**WHAT THE EXERCISE ASKS:** Copy verbatim the material from its first line to the line that holds "Cl 3.971 4.28 33.419", including that line.

**SOURCE MATERIAL:**
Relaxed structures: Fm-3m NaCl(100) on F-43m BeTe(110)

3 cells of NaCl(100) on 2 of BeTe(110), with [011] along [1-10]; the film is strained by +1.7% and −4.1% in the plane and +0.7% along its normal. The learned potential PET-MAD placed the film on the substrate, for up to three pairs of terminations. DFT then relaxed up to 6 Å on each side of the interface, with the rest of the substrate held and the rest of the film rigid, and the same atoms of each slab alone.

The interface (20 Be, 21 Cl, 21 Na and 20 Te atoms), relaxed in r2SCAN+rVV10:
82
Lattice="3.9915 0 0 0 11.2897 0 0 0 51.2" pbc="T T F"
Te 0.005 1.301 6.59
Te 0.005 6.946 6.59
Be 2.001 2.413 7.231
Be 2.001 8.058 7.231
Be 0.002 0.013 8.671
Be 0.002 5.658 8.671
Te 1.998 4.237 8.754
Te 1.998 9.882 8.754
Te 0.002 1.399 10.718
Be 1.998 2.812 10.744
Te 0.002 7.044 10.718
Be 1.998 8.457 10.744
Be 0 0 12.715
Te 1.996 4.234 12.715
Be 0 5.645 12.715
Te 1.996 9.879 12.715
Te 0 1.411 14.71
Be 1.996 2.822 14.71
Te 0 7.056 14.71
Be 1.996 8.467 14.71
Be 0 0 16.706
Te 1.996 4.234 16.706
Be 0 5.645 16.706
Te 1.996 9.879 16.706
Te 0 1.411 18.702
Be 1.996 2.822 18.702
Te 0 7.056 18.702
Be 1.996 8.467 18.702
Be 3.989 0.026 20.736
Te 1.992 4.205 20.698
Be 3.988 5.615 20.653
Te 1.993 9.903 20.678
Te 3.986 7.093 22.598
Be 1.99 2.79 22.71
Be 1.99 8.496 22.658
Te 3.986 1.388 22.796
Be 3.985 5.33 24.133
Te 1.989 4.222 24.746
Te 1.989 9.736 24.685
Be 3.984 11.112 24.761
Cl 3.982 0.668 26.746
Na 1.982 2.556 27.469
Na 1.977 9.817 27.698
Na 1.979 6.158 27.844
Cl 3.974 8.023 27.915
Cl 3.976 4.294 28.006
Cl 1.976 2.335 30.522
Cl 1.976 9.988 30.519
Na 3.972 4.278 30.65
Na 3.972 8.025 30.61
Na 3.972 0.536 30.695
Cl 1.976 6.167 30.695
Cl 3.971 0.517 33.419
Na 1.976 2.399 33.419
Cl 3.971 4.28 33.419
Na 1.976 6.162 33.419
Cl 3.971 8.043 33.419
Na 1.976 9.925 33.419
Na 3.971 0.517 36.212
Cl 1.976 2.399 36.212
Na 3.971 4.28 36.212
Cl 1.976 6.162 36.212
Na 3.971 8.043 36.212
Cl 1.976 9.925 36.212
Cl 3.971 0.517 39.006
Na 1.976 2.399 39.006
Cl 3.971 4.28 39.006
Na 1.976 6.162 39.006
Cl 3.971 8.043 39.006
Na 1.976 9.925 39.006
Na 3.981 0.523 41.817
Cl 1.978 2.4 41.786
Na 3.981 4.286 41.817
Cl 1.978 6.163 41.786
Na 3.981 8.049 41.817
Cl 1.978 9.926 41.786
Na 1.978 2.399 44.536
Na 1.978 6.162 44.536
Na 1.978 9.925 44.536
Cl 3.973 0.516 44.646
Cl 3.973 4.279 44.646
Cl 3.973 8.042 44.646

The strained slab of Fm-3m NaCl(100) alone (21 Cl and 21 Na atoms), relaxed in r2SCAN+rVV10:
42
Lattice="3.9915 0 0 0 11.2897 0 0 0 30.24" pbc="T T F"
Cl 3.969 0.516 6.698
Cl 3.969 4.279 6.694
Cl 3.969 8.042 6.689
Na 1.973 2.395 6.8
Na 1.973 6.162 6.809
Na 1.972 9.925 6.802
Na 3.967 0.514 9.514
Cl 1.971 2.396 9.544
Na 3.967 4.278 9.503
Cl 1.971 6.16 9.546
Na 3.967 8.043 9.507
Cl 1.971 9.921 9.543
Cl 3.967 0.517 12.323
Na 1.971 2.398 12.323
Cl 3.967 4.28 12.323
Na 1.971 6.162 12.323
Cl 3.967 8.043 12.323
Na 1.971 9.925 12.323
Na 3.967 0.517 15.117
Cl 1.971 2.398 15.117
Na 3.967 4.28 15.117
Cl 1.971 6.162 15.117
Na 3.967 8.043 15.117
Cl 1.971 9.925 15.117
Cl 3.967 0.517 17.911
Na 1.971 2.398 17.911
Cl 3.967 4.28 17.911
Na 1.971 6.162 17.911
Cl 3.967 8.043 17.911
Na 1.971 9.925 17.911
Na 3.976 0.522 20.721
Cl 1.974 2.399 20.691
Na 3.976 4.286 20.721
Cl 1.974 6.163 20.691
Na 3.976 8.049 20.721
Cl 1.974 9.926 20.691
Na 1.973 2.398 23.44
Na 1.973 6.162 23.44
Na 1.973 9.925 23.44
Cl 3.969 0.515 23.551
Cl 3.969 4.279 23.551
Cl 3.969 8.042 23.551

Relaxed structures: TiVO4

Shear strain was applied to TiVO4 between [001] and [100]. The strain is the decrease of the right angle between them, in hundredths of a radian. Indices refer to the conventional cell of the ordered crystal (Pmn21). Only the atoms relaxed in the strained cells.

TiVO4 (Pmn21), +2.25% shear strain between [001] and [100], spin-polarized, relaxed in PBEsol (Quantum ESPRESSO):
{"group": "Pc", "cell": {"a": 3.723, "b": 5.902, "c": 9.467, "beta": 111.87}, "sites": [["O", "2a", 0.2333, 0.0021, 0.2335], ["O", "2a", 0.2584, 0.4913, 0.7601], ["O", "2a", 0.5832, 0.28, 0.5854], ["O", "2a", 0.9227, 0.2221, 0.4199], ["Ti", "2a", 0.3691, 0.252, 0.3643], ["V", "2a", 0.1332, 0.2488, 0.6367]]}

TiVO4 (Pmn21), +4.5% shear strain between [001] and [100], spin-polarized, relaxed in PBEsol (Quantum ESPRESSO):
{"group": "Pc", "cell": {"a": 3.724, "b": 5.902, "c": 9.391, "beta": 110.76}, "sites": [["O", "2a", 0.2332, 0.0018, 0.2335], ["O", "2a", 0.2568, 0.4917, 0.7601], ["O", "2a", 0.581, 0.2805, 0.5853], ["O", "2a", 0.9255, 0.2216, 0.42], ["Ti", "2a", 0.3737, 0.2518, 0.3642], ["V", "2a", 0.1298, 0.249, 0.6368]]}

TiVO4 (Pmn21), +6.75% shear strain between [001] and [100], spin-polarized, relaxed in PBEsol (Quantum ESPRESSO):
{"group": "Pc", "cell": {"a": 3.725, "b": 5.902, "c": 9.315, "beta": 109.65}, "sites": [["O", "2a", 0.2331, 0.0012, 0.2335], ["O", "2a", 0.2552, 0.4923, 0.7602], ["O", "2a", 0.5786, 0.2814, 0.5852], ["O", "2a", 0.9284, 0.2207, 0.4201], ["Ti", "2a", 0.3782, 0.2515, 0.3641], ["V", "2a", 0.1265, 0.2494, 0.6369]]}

**TASK OUTPUT:**
Relaxed structures: Fm-3m NaCl(100) on F-43m BeTe(110)

3 cells of NaCl(100) on 2 of BeTe(110), with [011] along [1-10]; the film is strained by +1.7% and −4.1% in the plane and +0.7% along its normal. The learned potential PET-MAD placed the film on the substrate, for up to three pairs of terminations. DFT then relaxed up to 6 Å on each side of the interface, with the rest of the substrate held and the rest of the film rigid, and the same atoms of each slab alone.

The interface (20 Be, 21 Cl, 21 Na and 20 Te atoms), relaxed in r2SCAN+rVV10:
82
Lattice="3.9915 0 0 0 11.2897 0 0 0 51.2" pbc="T T F"
Te 0.005 1.301 6.59
Te 0.005 6.946 6.59
Be 2.001 2.413 7.231
Be 2.001 8.058 7.231
Be 0.002 0.013 8.671
Be 0.002 5.658 8.671
Te 1.998 4.237 8.754
Te 1.998 9.882 8.754
Te 0.002 1.399 10.718
Be 1.998 2.812 10.744
Te 0.002 7.044 10.718
Be 1.998 8.457 10.744
Be 0 0 12.715
Te 1.996 4.234 12.715
Be 0 5.645 12.715
Te 1.996 9.879 12.715
Te 0 1.411 14.71
Be 1.996 2.822 14.71
Te 0 7.056 14.71
Be 1.996 8.467 14.71
Be 0 0 16.706
Te 1.996 4.234 16.706
Be 0 5.645 16.706
Te 1.996 9.879 16.706
Te 0 1.411 18.702
Be 1.996 2.822 18.702
Te 0 7.056 18.702
Be 1.996 8.467 18.702
Be 3.989 0.026 20.736
Te 1.992 4.205 20.698
Be 3.988 5.615 20.653
Te 1.993 9.903 20.678
Te 3.986 7.093 22.598
Be 1.99 2.79 22.71
Be 1.99 8.496 22.658
Te 3.986 1.388 22.796
Be 3.985 5.33 24.133
Te 1.989 4.222 24.746
Te 1.989 9.736 24.685
Be 3.984 11.112 24.761
Cl 3.982 0.668 26.746
Na 1.982 2.556 27.469
Na 1.977 9.817 27.698
Na 1.979 6.158 27.844
Cl 3.974 8.023 27.915
Cl 3.976 4.294 28.006
Cl 1.976 2.335 30.522
Cl 1.976 9.988 30.519
Na 3.972 4.278 30.65
Na 3.972 8.025 30.61
Na 3.972 0.536 30.695
Cl 1.976 6.167 30.695
Cl 3.971 0.517 33.419
Na 1.976 2.399 33.419
Cl 3.971 4.28 33.419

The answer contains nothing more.